# Is the "constant additive unit causal effect" assumption really needed to interpret a regression coefficient as the ATE?

I am reading Unpacking the black box of causality.

At page 768 there is written that, in order to uncover the ATE:

In observational studies, slightly more complex calculations may be needed, although under certain assumptions a regression coefficient can be interpreted as an unbiased estimate of the ATE

and in footnote 8:

Specifically, the assumption is called the constant additive unit treatment effect in the linear regression

I am looking on the internet for the "constant additive unit treatment effect" assumption, and I have found this slide deck.
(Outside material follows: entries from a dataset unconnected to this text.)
Approximate values from a learned model for possibly hypothetical materials (not calculations)

We ran ML-r2SCAN on amorphous Bi54Sr46 oxide (remark: a learned potential made the glass) and found that its static dielectric constant ε_0 is 16.2.

We ran ML-r2SCAN on Hf23Ge6.4Ba6O64.7 glass (remark: a learned potential made the glass) and found that its static dielectric constant ε_0 is 15.1.

We ran ML-r2SCAN on Ta22.4Hf10.5Si2.1O32.5N32.5 glass (remark: a learned potential made the glass) and found that its static dielectric constant ε_0 is 24.0.

When indium-silicon-selenium glass (22 at.% In, 16 at.% Si and 62 at.% Se) is calculated with ML-r2SCAN (remark: a learned potential made the glass), the static dielectric constant ε_0 is 11.7.

We ran ML-r2SCAN on Zn17.1Sn8.4W6.1Ga6.5O61.9 glass (remark: a learned potential made the glass) and found that its static dielectric constant ε_0 is 13.8.

We ran ML-r2SCAN on Hf25.3Ti6.2Sr2.7O65.8 glass (remark: a learned potential made the glass) and found that its static dielectric constant ε_0 is 19.7.

When gallium-germanium-tellurium-selenium glass (24 at.% Ga, 6 at.% Ge, 48 at.% Te and 22 at.% Se) is calculated with ML-r2SCAN (remark: a learned potential made the glass), the static dielectric constant ε_0 is 19.3.

We ran ML-r2SCAN on barium monoxide glass (remark: a learned potential made the glass) and found that its static dielectric constant ε_0 is 17.9.

We ran ML-r2SCAN on amorphous Ba55Ti45 oxynitride with 24% N (remark: a learned potential made the glass) and found that its static dielectric constant ε_0 is 16.6.

We ran ML-r2SCAN on amorphous Se72Ni28 oxynitride with 14% N (remark: a learned potential made the glass) and found that its static dielectric constant ε_0 is 9.4.

When IGO glass (Ga:In = 60:40) is calculated with ML-r2SCAN (remark: a learned potential made the glass), the static dielectric constant ε_0 is 13.4.

When gallium-nitrogen-hydrogen glass (43 at.% Ga, 19 at.% N and 38 at.% H, ρ = 1.970 g/cm³) is calculated with ML-r2SCAN (remark: a learned potential made the glass), the static dielectric constant ε_0 is 10.4.

When germanium-selenium-sulfur glass (33 at.% Ge, 60 at.% Se and 7 at.% S) is calculated with ML-r2SCAN (remark: a learned potential made the glass), the static dielectric constant ε_0 is 8.1.

When Hf16.3Si10.4Al8O65.3 glass is calculated with ML-r2SCAN (remark: a learned potential made the glass), the static dielectric constant ε_0 is 10.9.

When La19.6Al10.7Hf8.1O61.6 glass is calculated with ML-r2SCAN (remark: a learned potential made the glass), the static dielectric constant ε_0 is 19.8.

When amorphous Si72Cu15Zr13 oxide is calculated with ML-r2SCAN (remark: a learned potential made the glass), the static dielectric constant ε_0 is 5.67.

At slide 11, given the general model:

$$Y_i (T_i) = \alpha + \beta T_i + \epsilon_i(T_i)$$

The "constant additive unit causal effect" assumption is defined as:

$$Y_i(1) - Y_i(0) = \beta \;\; \forall i$$

But the ATE is defined as (page 768, footnote 6 of Unpacking the black box of causality):

$$\text{ATE} = \mathbb{E}(Y_i(1) - Y_i(0))$$

If we apply this definition to the general model:

$$\begin{split} \text{ATE} & = \mathbb{E}\left[Y_i(1) - Y_i(0)\right] \\ & = \mathbb{E}\left[\alpha + \beta + \epsilon_i(1) - \alpha - \epsilon_i(0)\right] \\ & = \mathbb{E}\left[\beta + \epsilon_i(1) - \epsilon_i(0)\right] \end{split}$$

and since $$\beta$$ is a constant:

$$\text{ATE} = \beta + \mathbb{E}\left[\epsilon_i(1)\right] - \mathbb{E}\left[\epsilon_i(0)\right]$$

so it looks like, in order to interpret $$\beta$$ as the ATE, all we need is $$\mathbb{E}[\epsilon_i(T_i)] = 0 \;\; \forall \; T_i=\left\{1,0\right\}$$

we don't need the "constant additive unit causal effect" assumption.

Where am I wrong?